**What you will do**
According to the mailing list message about block borders and manber-hashes, roughly what block size does its writer use in FSVS?

**Document extract**
══════
On Mittwoch, 3. März 2010, Stefan Sperling wrote:
> A block is "just another pristine".
> So a block can happen to also serve as a pristine for a different 10MB
> file which happens to have the same content as the block.
> We set the block size to something fixed, like 10MB.
> The last block is allowed to be smaller and runs till EOF.
You could go a little step further and determine the block borders by a
synchronizing checksum, ie. a manber-hash.
FSVS does this; the advantages are
a) you can quit comparing the files (or hashs) as soon as a different block
b) sending nearly-optimal deltas is trivial, because you know that the file
originally had the blocks A,B,C,D and E, and now the blocks hash to
A,X,C,Y and E - so you can just tell the server "the first length(A) bytes
are identical, then you need X, then length(C) are unchanged, ..."
Of course, that's not byte-optimized, but AFAIK the server will re-compute
the delta anyway (for BDB and FSFS).
c) identical blocks from different files get shared; so keeping 3 revisions of
a 100MB file might need only 100 + epsilon space, and that's without having
the blocks compressed.
d) small point: the manber-CRC provide a few bits more security that there's
So on commit the content verification goes once through the file, and records
offsets and length of the blocks (and whether they did exist in the older
version); for transferring the delta only some seeks and writes are needed.
The manber-hash block size can be chosen arbitrarily; in FSVS I'm using
~128kB, which means that small files just have a single hash to store, but for
larger ones the IO savings get realized.
Received on 2010-03-04 08:16:48 CET
══════
**Record extracts**
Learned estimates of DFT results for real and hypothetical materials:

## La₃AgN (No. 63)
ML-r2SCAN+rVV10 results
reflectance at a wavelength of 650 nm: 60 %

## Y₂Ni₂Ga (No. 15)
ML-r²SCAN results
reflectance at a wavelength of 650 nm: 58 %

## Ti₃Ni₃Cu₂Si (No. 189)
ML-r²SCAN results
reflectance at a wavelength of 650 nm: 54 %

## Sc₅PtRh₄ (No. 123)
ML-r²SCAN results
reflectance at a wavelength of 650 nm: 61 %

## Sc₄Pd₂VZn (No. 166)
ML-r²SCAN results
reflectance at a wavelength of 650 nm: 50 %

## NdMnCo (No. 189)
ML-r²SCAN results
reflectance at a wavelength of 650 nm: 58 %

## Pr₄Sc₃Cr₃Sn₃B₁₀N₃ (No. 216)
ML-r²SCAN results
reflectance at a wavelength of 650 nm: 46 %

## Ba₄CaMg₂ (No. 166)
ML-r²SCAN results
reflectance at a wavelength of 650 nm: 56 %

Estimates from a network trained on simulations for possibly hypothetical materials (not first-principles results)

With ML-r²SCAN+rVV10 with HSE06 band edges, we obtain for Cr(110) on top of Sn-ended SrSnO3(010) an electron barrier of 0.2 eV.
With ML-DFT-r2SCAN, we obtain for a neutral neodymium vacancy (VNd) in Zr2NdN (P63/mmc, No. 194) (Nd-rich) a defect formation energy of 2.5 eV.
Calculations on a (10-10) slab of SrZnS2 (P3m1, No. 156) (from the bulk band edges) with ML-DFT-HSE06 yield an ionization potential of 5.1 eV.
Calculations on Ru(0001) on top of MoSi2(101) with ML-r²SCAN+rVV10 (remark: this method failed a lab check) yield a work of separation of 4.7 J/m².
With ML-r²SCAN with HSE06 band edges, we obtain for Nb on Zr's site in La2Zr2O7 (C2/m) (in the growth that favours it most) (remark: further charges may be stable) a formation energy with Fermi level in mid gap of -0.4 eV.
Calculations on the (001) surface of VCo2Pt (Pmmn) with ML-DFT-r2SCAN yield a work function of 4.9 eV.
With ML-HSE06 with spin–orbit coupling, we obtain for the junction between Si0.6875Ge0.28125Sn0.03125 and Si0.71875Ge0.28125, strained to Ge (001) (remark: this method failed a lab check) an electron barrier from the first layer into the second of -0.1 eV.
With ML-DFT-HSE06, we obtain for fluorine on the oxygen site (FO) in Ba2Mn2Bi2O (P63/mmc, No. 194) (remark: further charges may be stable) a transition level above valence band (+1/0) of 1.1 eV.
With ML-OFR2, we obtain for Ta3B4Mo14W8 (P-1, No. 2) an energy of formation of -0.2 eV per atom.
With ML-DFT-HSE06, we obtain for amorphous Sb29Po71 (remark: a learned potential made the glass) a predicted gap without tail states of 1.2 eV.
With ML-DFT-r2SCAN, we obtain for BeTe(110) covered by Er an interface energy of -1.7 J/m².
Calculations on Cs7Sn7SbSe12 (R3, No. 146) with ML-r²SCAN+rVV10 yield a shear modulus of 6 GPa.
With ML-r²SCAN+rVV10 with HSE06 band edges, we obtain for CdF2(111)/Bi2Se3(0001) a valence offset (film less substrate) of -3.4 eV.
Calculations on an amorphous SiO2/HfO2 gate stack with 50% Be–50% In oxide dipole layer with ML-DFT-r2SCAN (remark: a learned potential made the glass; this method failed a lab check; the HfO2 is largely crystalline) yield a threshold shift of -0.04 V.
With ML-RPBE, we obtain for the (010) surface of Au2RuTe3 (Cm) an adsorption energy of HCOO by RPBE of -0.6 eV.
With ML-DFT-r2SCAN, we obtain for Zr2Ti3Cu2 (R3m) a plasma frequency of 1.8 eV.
══════
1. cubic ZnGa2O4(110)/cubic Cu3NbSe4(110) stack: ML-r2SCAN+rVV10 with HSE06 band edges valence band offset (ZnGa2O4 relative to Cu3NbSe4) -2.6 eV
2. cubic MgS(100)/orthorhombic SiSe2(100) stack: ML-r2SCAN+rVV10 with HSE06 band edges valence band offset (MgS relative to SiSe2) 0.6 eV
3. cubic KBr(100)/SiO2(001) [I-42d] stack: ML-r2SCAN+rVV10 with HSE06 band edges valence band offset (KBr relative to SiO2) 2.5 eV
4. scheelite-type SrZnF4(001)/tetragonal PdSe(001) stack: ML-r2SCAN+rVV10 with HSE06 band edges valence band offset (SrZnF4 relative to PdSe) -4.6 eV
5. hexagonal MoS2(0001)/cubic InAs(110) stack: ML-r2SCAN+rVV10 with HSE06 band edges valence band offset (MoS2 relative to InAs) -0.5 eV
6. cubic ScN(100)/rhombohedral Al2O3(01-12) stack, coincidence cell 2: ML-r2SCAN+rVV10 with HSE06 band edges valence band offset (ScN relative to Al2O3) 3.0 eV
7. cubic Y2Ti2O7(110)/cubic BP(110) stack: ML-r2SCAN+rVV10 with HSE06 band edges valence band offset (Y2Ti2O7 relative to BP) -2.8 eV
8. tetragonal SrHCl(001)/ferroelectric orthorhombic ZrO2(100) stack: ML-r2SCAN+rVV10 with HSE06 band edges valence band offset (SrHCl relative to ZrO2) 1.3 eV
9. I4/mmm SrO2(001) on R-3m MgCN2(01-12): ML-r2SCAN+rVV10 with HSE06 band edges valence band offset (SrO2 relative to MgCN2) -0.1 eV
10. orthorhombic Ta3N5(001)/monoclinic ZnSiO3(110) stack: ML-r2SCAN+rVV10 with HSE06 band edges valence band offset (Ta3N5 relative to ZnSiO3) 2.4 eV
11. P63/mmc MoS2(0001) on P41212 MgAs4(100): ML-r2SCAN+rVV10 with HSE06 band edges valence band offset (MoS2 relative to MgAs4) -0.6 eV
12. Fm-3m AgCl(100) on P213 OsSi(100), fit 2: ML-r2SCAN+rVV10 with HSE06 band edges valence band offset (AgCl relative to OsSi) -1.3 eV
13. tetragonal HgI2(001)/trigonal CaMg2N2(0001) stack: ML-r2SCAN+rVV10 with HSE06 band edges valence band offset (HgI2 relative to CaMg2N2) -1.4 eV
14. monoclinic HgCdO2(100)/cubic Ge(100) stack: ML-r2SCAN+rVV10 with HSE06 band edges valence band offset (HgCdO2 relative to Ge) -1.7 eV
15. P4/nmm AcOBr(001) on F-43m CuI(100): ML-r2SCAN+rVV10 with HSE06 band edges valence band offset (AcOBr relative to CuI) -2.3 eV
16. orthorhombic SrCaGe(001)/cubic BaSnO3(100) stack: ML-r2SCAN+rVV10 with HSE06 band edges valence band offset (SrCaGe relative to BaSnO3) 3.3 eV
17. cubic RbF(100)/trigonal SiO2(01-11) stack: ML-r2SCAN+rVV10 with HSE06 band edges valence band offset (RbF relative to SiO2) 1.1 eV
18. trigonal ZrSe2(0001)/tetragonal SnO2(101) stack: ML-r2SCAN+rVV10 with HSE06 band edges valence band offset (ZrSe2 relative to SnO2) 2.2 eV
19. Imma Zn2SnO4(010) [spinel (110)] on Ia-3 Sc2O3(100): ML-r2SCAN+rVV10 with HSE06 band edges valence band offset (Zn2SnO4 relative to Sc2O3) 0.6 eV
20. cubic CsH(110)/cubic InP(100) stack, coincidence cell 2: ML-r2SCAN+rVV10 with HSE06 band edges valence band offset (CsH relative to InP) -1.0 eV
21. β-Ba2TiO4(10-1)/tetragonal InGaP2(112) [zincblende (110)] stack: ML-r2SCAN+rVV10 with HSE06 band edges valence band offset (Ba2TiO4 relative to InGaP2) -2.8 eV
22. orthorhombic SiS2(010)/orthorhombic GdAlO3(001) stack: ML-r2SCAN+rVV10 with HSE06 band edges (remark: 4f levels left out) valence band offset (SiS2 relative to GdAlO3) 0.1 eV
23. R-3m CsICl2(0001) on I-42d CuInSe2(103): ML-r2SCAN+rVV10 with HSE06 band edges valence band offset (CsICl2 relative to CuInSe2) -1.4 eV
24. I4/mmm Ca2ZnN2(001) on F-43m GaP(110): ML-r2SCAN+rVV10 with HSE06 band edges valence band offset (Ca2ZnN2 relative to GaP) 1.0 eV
══════
**Task answer**
~128kB